Life in the Shtetls of Europe

In the Pale of Settlement, Jews had a peculiar situationĀ  to face, there were extremely low numbers of Jews involved in agriculture compared to non-Jews, low numbers involved in heavy industry, which gained momentum as Russia entered its industrial revolution, and there was a decline in Jewish mercantilism.

Life in the Sunday Jew Market, Moscow, Russia. William H. Rau. Courtesy of Library of Congress.

All of these factors contributed to an overwhelming number of Jewish skilled workers or artisans, and the Pale was extremely overpopulated, by having the Tsars continually relocate more people into a smaller area, and having a lower death rate than most of Russia. The Pale wasn’t the center of economic change that it needed to be, and 37% of people were involved in artisanal work, and 49 percent of those were involved in some form of needlework, mostly tailoring. The “Jewish industrial revolution” that tried to take hold was often backwards and technologically incompetant, with only 28 workers per factory to Russia’s 43, and only 27 percent of those “factories” were mechanized.

Jewish Paper Shop, Frank Carpenter Collection

In the Pale of Settlement, Jewish women found themselves in a position of power unheard of in a patriarchal society. Young Jewish girls worked while they were young and single, contributing to the economy of the shtetl or town they lived in, and would often hand their entire paycheck over to their mother, who made the major economic decisions for the family.

Being able to support a scholar of a husband was extremely respected and a quote from the time period reflects this, “The wife acted as a legitimate symbol of the female breadwinner for the masses of east European Jews. If the scholars wife worked, why not the merchants, the trader’s, the watchmaker’s, or the tailor’s?”

Women typically found work until they were married, it was seen as temporary, and they were often drawn to artisan shops where they made small goods like matches or cigarettes. Once they were married, Jewish women continued to work inside their often, using their needlework skills to make dresses and other garments, sometimes selling them to a contractor to bring in extra money.

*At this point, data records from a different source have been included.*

* Br-passivated 2×1 Si(100) surface with each dimer atom capped by a single Br, one impact of a neutral 35 eV Ar atom, incident along the normal, aimed at a point 0.1 Å from the highest Si atom, on a line that passes 0.77 Å from Br 2.1 Å above the top and 0.10 Å from Si at the top, slab at 0 K, depths below the host's highest atom, negative above it: r2SCAN molecular dynamics (remark: one trajectory, not a mean) kinetic energy of the slab (at 163.7 fs) 9.15 eV, kinetic energy of the slab (at 499.7 fs) 6.78 eV
* (21-33) twin boundary in WC-type TaN: r2SCAN (remark: a lower structure may exist) radius of the largest interstitial hole, to the nearest nucleus 2.14 Å
* O vacancy with added S near the amorphous Al₂O₃/amorphous InGaZnO₄ interface, 2.4 Å into the a-InGaZnO₄ from interface 1: HSE06 (remark: one site in one model; a nearby site is lower; a lower state of another sort isn't counted; a lower structure may be missing; includes a wider rearrangement of the stack; not checked against measurements) passivation reaction energy (negative if exothermic) exchanging atoms with orthorhombic S8 (Fermi level at mid-gap of amorphous InGaZnO4) -1.16 eV, passivation reaction energy (negative if exothermic) from H2S, releasing H2 (Fermi level at mid-gap of amorphous InGaZnO4) -0.74 eV
* an isolated pair of neutral As and I atoms, lowest electronic state found, spin-unrestricted: scalar-relativistic r2SCAN net number of unpaired spins (1.5 Å apart) 2, net number of unpaired spins (1.6 Å apart) 2, net number of unpaired spins (1.8 Å apart) 2, net number of unpaired spins (2 Å apart) 2, net number of unpaired spins (2.2 Å apart) 2, net number of unpaired spins (2.4 Å apart) 2
* bixbyite indium(III) oxide (Ia-3, no. 206), Nb_In, In site with C2 symmetry, charge state +2, free-carrier scattering neglected, defect concentration 1 × 10²⁰ cm⁻³: PBEsol (partly with r2SCAN force constants) + T-matrix and Boltzmann transport (remark: the same calculation in r2SCAN missed its lab check on dopants that give free carriers; the defect's scattering is probably a little low) lattice thermal conductivity at 200 K 19.1 W/(m K), lattice thermal conductivity at 400 K 8.63 W/(m K), lattice thermal conductivity at 600 K 5.83 W/(m K)
* Al-substituted rutile TiO₂ with interstitial lithium (16-f.u. supercell, 1 Al_Ti, 1 Li_i), most stable ordering identified (Cm), optimized at zero stress: HSE06 on r2SCAN+rVV10 geometries (remark: not checked against measurements; the rutile cell can't hold a distortion that may lower it) calculated band gap 3.50 eV
* P42/nmc tetragonal HfO₂ containing 6.25% aluminum and 6.25% niobium on the metal sites, on a (001) polar-phase template at 0% epitaxial strain, in its own energetically favored orientation, one Hf₂₈Al₂Nb₂O₆₄ quasirandom configuration: r2SCAN+rVV10 (remark: the tetragonal cell is distorted, and is tetragonal only on average) volume per cation site 33.04 Å³, mean in-plane stress (positive if tensile) -1.5 GPa
* α-cristobalite SiO₂(101) with 4.9 Si-CH₃ per nm² and adsorbed SiHCl₃, undissociated, 0.61 molecules/nm²: rev-vdW-DF2//r2SCAN+rVV10 (remark: not checked against measurements) adsorption energy (negative if bound) -0.30 eV
* wurtzite Al₀.₆₇Sc₀.₃₃N co-doped with Ca (4.17% of cation sites) and Ti (4.17% of cation sites), zero stress, one Al₂₈Sc₁₆Ti₂Ca₂N₄₈ special quasirandom structure (SQS), single-domain: r2SCAN+rVV10 (remark: this method missed its lab check) piezoelectric constant d33 27.4 pm/V, piezoelectric constant d31 -9.9 pm/V, piezoelectric constant d15 -2.6 pm/V, piezoelectric constant d33,f of a clamped film (along c) 13.55 pm/V
* polar orthorhombic (Pca21) HfO2 with Eu on 6.25% of the cation sites and compensating vacancies on 1.56% of the O sites, stress-free, one quasi-random Hf30Eu2O63 cell: r2SCAN+rVV10 (remark: not checked against measurements) lattice constant a 5.253 Å, lattice constant b 5.037 Å, lattice constant c 5.077 Å
* Si-terminated C49-TiSi₂(021) slab (cell edges a < c < b) with adsorbed CH₃CH₂CH₃: detailed balance with unit sticking on optB88-vdW//rev-vdW-DF2 (remark: the same calculation in rev-vdW-DF2 missed its lab check on binding energies) log10 of the desorption rate constant in s⁻¹ (200 °C) 11.6, log10 of the desorption rate constant in s⁻¹ (300 °C) 12.0, log10 of the desorption rate constant in s⁻¹ (400 °C) 12.3
* B2 nickel monoaluminide, Zn_Al: PBEsol (remark: not checked against measurements) change in formation energy at a hydrostatic volume change of -1.5% -8 meV, change in formation energy at a hydrostatic volume change of +1.5% 7 meV, change in formation energy at -2% biaxial strain in the (001) plane -23 meV, change in formation energy at +2% biaxial strain in the (001) plane -8 meV, change in formation energy at -1% strain under uniaxial stress along [100] -2 meV, change in formation energy at +1% strain under uniaxial stress along [100] 0 meV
First-principles data

the HfTi2Si3C6 (010) surface (Cm, #8) (9.7 Å thick layer) was studied in GGA-PBEsol, where its E_vac − E_VBM equals 4.40 eV.

Within GGA-PBE, the Hg5SSe2Te2 (11-20) surface (R3m, #160) (6.8 Å thick layer) is found to have an E_vac − E_VBM of 5.24 eV.

An ultrathin sheet of InGaSe2 was studied in HSE06 (remark: doubtful), where its E_vac − E_VBM equals 6.57 eV.

An ultrathin sheet of ZrSnS4 (P2/m, #10) (2 monolayers) was studied in r²SCAN, where its E_vac − E_VBM equals 6.88 eV.

A (101)-oriented film of TiO2 (~10 Å thick, outermost O replaced by S) was studied in GGA-PBEsol, where its E_vac − E_VBM equals 7.20 eV.

the InI (001) surface (Cmcm, #63) (9.3 Å thick layer) was studied in GGA-PBE, where its E_vac − E_VBM equals 5.23 eV.

The (11-20) surface of CuPt-ordered Ga2PAs (R3m) (6.0 Å film) was studied in PBEsol+D3, where its E_vac − E_VBM equals 5.17 eV.

In the lab, AlSb (phase not stated) shows an ionisation energy of 5.22 eV (photothreshold). the wurtzite AlSb (11-20) surface (6.5 Å thick layer) was studied in r²SCAN, where its E_vac − E_VBM equals 5.24 eV.

Within GGA-PBE, the LiAlS2 (11-20) surface (P3m1, #156) (5.6 Å thick layer) is found to have an E_vac − E_VBM of 6.44 eV.

Measurements on Sb2Se3 (orthorhombic, Pbnm setting, Pnma) find an ionisation energy of 5.13 eV ((100) face, XPS valence band edge and secondary electron cut-off). A sheet of Sb2Se3 (Pnma) (1 layer) was studied in LDA, where its E_vac − E_VBM equals 5.31 eV.

the Pb2STe (11-20) surface (R-3m, #166) (4.4 Å thick layer) was studied in r²SCAN, where its E_vac − E_VBM equals 4.98 eV.

the BaAgBi (11-20) surface (P6_3/mmc, #194) (4.9 Å thick layer) was studied in GGA-PBE, where its E_vac − E_VBM equals 3.63 eV.

Within GGA-PBE, the PdSeS (100) surface (Pca2_1, #29) (8.5 Å thick layer) is found to have an E_vac − E_VBM of 5.10 eV.

the PbSnTe2 (110) surface (P4/mmm, #123) (12.7 Å thick layer) was studied in HSE06, where its E_vac − E_VBM equals 4.47 eV.

Within PBEsol+U, the orthorhombic ZnAs (010) surface (11.0 Å thick layer) is found to have an E_vac − E_VBM of 4.88 eV.

In the lab, CuInSe2 (I-42d) shows an ionisation energy of 5.65 eV (single crystal, (011) face, photoelectron spectroscopy). The (110) surface of chalcopyrite CuInSe2 (I-42d) (4.2 Å film) was studied in GGA-PBEsol, where its E_vac − E_VBM equals 5.35 eV.

Within r²SCAN, the (010) surface of In2Al2N3P (Cm) (5.3 Å film) is found to have an E_vac − E_VBM of 5.40 eV.

An ultrathin sheet of MoWS4 was studied in GGA-PBE, where its E_vac − E_VBM equals 5.82 eV.

the Ga2Al2SiO8 (001) surface (C2/m, #12) (15.0 Å thick layer) was studied in GGA-PBEsol, where its E_vac − E_VBM equals 6.68 eV.

Within r2SCAN+D3(BJ), an ultrathin sheet of InGaSSe (Cm, #8) (1-layer slab) is found to have an E_vac − E_VBM of 6.23 eV.

Within GGA-PBEsol, an ultrathin sheet of Pt4Te3SSe4 (remark: doubtful) is found to have an E_vac − E_VBM of 5.07 eV.

the SnGeO4 (001) surface (P-42_1m, #113) (6.1 Å thick layer) was studied in RPBE+D3, where its E_vac − E_VBM equals 7.73 eV.

Within HSE06@PBE, a (11-20)-oriented film of K2PtC2 (approximately 10 Å thick, indexed in the ordered unit cell, with Rb on the outermost K sites) is found to have an E_vac − E_VBM of 2.72 eV.

Within r²SCAN, an ultrathin sheet of B3P2N (Cmcm, #63) (2 monolayers) is found to have an E_vac − E_VBM of 4.60 eV.

The (110) surface of thortveitite (Sc2Si2O7) (C2/m) (15.4 Å film) was studied in LDA, where its E_vac − E_VBM equals 7.48 eV.

the CdSb (010) surface (Pbca, #61) (8.3 Å thick layer) was studied in GGA-PBEsol, where its E_vac − E_VBM equals 4.47 eV.

Within r²SCAN, an ultrathin sheet of Ga2TeSe (R3m, #160) (3 monolayers) (remark: doubtful) is found to have an E_vac − E_VBM of 4.61 eV.

Within GGA-PBEsol, the SrCaPBr (110) surface (P4/mmm, #123) (12.3 Å thick layer) is found to have an E_vac − E_VBM of 3.32 eV.

Within GGA-PBE, the HfSnS4 (110) surface (I4_1/a, #88) (4.4 Å thick layer) is found to have an E_vac − E_VBM of 5.95 eV.

Within LDA, the thortveitite-type In2Ge2O7 (110) surface (C2/m, #12) (10.5 Å thick layer) is found to have an E_vac − E_VBM of 7.69 eV.

As measured, SnS2 (P-3m1) has an ionisation energy of 6.44 eV (single crystal, 300 K, slight surface contamination, possible band bending, XPS). Within HSE06@PBE, an ultrathin sheet of 2H-SnS2 (P-3m1, #164) (4 monolayers) is found to have an E_vac − E_VBM of 7.18 eV.

Within r²SCAN, the (010) surface of GeCSi6 (Cm) (7.3 Å film) is found to have an E_vac − E_VBM of 5.05 eV.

Some chose to run a stall selling household wares, or worked in a shop owned by the family, selling food and other goods. This allowed the wife to become very knowledgeable of the market, spoke the local languages better than their learned husbands, and developed a reputation for being aggressive and shrewd businesswomen. Running a store was believed to be part of the gender role of women at the time, an extension of mothering, being able to run to their kitchen in the back of the shop and back again while she worked. The wife managed the families budget, the sons and husband turned over a better portion of their paycheck to her, her daughters gave up the entirety of theirs.